» TASK PROMPT
Restate the full listing precisely as written.

» INFORMATION SUPPLIED

= Beginning of Section =

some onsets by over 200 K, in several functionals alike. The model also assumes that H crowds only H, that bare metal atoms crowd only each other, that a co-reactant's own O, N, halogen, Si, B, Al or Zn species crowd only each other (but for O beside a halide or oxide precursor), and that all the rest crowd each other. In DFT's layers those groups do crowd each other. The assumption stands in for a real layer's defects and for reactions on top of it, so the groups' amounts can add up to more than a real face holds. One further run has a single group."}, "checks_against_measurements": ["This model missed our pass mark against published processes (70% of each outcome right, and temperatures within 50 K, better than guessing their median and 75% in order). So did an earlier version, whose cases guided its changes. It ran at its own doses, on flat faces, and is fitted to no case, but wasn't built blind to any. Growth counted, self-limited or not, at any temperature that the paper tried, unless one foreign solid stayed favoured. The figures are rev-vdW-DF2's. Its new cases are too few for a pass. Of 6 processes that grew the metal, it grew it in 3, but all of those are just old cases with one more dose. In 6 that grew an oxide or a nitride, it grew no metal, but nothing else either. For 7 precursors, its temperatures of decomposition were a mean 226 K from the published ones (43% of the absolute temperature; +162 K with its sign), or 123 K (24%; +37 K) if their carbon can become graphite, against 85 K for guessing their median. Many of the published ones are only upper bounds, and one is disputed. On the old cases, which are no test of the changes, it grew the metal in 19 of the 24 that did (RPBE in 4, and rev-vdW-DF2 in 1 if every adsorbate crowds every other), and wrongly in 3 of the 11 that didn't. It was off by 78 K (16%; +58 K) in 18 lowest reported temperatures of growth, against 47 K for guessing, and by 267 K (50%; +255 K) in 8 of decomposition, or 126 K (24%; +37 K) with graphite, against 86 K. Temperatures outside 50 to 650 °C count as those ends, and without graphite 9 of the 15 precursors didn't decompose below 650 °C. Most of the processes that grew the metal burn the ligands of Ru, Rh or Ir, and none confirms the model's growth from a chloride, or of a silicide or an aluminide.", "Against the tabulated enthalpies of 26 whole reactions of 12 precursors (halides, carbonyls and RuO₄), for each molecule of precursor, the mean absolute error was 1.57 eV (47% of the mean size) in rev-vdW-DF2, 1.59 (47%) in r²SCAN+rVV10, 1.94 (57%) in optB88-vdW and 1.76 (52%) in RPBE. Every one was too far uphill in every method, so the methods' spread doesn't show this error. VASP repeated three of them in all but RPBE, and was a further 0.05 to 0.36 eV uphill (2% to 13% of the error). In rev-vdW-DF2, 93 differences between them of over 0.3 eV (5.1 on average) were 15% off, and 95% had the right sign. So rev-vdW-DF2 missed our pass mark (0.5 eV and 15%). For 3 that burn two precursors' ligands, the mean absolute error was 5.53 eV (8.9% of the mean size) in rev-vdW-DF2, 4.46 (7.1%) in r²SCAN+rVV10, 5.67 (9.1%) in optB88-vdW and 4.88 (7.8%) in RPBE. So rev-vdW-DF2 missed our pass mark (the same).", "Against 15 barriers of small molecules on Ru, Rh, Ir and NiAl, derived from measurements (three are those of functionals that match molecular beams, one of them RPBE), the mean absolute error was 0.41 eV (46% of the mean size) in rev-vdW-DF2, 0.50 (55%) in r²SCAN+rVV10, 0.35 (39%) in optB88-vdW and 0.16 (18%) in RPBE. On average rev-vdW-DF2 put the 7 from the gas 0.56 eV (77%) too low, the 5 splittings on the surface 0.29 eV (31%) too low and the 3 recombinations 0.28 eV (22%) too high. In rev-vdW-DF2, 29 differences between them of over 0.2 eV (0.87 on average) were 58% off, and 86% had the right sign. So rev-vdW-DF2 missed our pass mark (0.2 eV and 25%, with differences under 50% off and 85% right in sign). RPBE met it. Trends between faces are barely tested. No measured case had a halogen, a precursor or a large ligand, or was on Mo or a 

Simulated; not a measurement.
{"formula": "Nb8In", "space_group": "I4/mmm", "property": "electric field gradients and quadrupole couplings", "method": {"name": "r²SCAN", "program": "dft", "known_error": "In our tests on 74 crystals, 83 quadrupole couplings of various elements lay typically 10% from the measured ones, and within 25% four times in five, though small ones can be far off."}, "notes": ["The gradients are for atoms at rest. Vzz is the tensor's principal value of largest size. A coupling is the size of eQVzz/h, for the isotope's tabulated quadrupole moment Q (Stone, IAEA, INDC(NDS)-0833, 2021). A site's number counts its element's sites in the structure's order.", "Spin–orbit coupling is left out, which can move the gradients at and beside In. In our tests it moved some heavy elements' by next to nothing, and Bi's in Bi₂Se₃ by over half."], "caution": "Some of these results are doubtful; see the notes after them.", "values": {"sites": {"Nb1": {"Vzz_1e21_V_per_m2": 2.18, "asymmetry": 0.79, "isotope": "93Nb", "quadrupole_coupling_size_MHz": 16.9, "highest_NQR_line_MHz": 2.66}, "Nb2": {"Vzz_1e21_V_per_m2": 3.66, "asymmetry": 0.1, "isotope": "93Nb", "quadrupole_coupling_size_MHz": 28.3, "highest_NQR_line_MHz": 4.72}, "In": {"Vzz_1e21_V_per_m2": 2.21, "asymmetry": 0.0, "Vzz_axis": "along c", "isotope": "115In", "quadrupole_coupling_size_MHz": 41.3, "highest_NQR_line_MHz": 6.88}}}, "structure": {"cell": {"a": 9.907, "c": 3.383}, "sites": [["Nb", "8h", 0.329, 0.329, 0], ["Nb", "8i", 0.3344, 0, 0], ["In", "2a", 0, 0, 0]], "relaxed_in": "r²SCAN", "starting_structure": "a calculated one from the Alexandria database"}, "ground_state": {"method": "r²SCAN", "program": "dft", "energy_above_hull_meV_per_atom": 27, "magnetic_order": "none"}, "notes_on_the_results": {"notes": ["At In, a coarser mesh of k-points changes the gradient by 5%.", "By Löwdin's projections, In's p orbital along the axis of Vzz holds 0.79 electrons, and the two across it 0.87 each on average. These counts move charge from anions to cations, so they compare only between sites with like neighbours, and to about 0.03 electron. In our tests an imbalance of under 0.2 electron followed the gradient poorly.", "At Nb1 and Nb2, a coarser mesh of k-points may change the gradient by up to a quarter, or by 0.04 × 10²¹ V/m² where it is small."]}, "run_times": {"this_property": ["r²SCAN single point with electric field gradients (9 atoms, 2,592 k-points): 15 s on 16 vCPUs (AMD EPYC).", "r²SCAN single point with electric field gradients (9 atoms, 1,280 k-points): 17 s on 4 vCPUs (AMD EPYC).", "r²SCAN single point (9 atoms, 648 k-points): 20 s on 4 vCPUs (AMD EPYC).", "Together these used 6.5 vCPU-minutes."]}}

= End of Section =

» RESPONSE FOR THIS EXERCISE
some onsets by over 200 K, in several functionals alike. The model also assumes that H crowds only H, that bare metal atoms crowd only each other, that a co-reactant's own O, N, halogen, Si, B, Al or Zn species crowd only each other (but for O beside a halide or oxide precursor), and that all the rest crowd each other. In DFT's layers those groups do crowd each other. The assumption stands in for a real layer's defects and for reactions on top of it, so the groups' amounts can add up to more than a real face holds. One further run has a single group."}, "checks_against_measurements": ["This model missed our pass mark against published processes (70% of each outcome right, and temperatures within 50 K, better than guessing their median and 75% in order). So did an earlier version, whose cases guided its changes. It ran at its own doses, on flat faces, and is fitted to no case, but wasn't built blind to any. Growth counted, self-limited or not, at any temperature that the paper tried, unless one foreign solid stayed favoured. The figures are rev-vdW-DF2's. Its new cases are too few for a pass. Of 6 processes that grew the metal, it grew it in 3, but all of those are just old cases with one more dose. In 6 that grew an oxide or a nitride, it grew no metal, but nothing else either. For 7 precursors, its temperatures of decomposition were a mean 226 K from the published ones (43% of the absolute temperature; +162 K with its sign), or 123 K (24%; +37 K) if their carbon can become graphite, against 85 K for guessing their median. Many of the published ones are only upper bounds, and one is disputed. On the old cases, which are no test of the changes, it grew the metal in 19 of the 24 that did (RPBE in 4, and rev-vdW-DF2 in 1 if every adsorbate crowds every other), and wrongly in 3 of the 11 that didn't. It was off by 78 K (16%; +58 K) in 18 lowest reported temperatures of growth, against 47 K for guessing, and by 267 K (50%; +255 K) in 8 of decomposition, or 126 K (24%; +37 K) with graphite, against 86 K. Temperatures outside 50 to 650 °C count as those ends, and without graphite 9 of the 15 precursors didn't decompose below 650 °C. Most of the processes that grew the metal burn the ligands of Ru, Rh or Ir, and none confirms the model's growth from a chloride, or of a silicide or an aluminide.", "Against the tabulated enthalpies of 26 whole reactions of 12 precursors (halides, carbonyls and RuO₄), for each molecule of precursor, the mean absolute error was 1.57 eV (47% of the mean size) in rev-vdW-DF2, 1.59 (47%) in r²SCAN+rVV10, 1.94 (57%) in optB88-vdW and 1.76 (52%) in RPBE. Every one was too far uphill in every method, so the methods' spread doesn't show this error. VASP repeated three of them in all but RPBE, and was a further 0.05 to 0.36 eV uphill (2% to 13% of the error). In rev-vdW-DF2, 93 differences between them of over 0.3 eV (5.1 on average) were 15% off, and 95% had the right sign. So rev-vdW-DF2 missed our pass mark (0.5 eV and 15%). For 3 that burn two precursors' ligands, the mean absolute error was 5.53 eV (8.9% of the mean size) in rev-vdW-DF2, 4.46 (7.1%) in r²SCAN+rVV10, 5.67 (9.1%) in optB88-vdW and 4.88 (7.8%) in RPBE. So rev-vdW-DF2 missed our pass mark (the same).", "Against 15 barriers of small molecules on Ru, Rh, Ir and NiAl, derived from measurements (three are those of functionals that match molecular beams, one of them RPBE), the mean absolute error was 0.41 eV (46% of the mean size) in rev-vdW-DF2, 0.50 (55%) in r²SCAN+rVV10, 0.35 (39%) in optB88-vdW and 0.16 (18%) in RPBE. On average rev-vdW-DF2 put the 7 from the gas 0.56 eV (77%) too low, the 5 splittings on the surface 0.29 eV (31%) too low and the 3 recombinations 0.28 eV (22%) too high. In rev-vdW-DF2, 29 differences between them of over 0.2 eV (0.87 on average) were 58% off, and 86% had the right sign. So rev-vdW-DF2 missed our pass mark (0.2 eV and 25%, with differences under 50% off and 85% right in sign). RPBE met it. Trends between faces are barely tested. No measured case had a halogen, a precursor or a large ligand, or was on Mo or a 

Simulated; not a measurement.
{"formula": "Nb8In", "space_group": "I4/mmm", "property": "electric field gradients and quadrupole couplings", "method": {"name": "r²SCAN", "program": "dft", "known_error": "In our tests on 74 crystals, 83 quadrupole couplings of various elements lay typically 10% from the measured ones, and within 25% four times in five, though small ones can be far off."}, "notes": ["The gradients are for atoms at rest. Vzz is the tensor's principal value of largest size. A coupling is the size of eQVzz/h, for the isotope's tabulated quadrupole moment Q (Stone, IAEA, INDC(NDS)-0833, 2021). A site's number counts its element's sites in the structure's order.", "Spin–orbit coupling is left out, which can move the gradients at and beside In. In our tests it moved some heavy elements' by next to nothing, and Bi's in Bi₂Se₃ by over half."], "caution": "Some of these results are doubtful; see the notes after them.", "values": {"sites": {"Nb1": {"Vzz_1e21_V_per_m2": 2.18, "asymmetry": 0.79, "isotope": "93Nb", "quadrupole_coupling_size_MHz": 16.9, "highest_NQR_line_MHz": 2.66}, "Nb2": {"Vzz_1e21_V_per_m2": 3.66, "asymmetry": 0.1, "isotope": "93Nb", "quadrupole_coupling_size_MHz": 28.3, "highest_NQR_line_MHz": 4.72}, "In": {"Vzz_1e21_V_per_m2": 2.21, "asymmetry": 0.0, "Vzz_axis": "along c", "isotope": "115In", "quadrupole_coupling_size_MHz": 41.3, "highest_NQR_line_MHz": 6.88}}}, "structure": {"cell": {"a": 9.907, "c": 3.383}, "sites": [["Nb", "8h", 0.329, 0.329, 0], ["Nb", "8i", 0.3344, 0, 0], ["In", "2a", 0, 0, 0]], "relaxed_in": "r²SCAN", "starting_structure": "a calculated one from the Alexandria database"}, "ground_state": {"method": "r²SCAN", "program": "dft", "energy_above_hull_meV_per_atom": 27, "magnetic_order": "none"}, "notes_on_the_results": {"notes": ["At In, a coarser mesh of k-points changes the gradient by 5%.", "By Löwdin's projections, In's p orbital along the axis of Vzz holds 0.79 electrons, and the two across it 0.87 each on average. These counts move charge from anions to cations, so they compare only between sites with like neighbours, and to about 0.03 electron. In our tests an imbalance of under 0.2 electron followed the gradient poorly.", "At Nb1 and Nb2, a coarser mesh of k-points may change the gradient by up to a quarter, or by 0.04 × 10²¹ V/m² where it is small."]}, "run_times": {"this_property": ["r²SCAN single point with electric field gradients (9 atoms, 2,592 k-points): 15 s on 16 vCPUs (AMD EPYC).", "r²SCAN single point with electric field gradients (9 atoms, 1,280 k-points): 17 s on 4 vCPUs (AMD EPYC).", "r²SCAN single point (9 atoms, 648 k-points): 20 s on 4 vCPUs (AMD EPYC).", "Together these used 6.5 vCPU-minutes."]}}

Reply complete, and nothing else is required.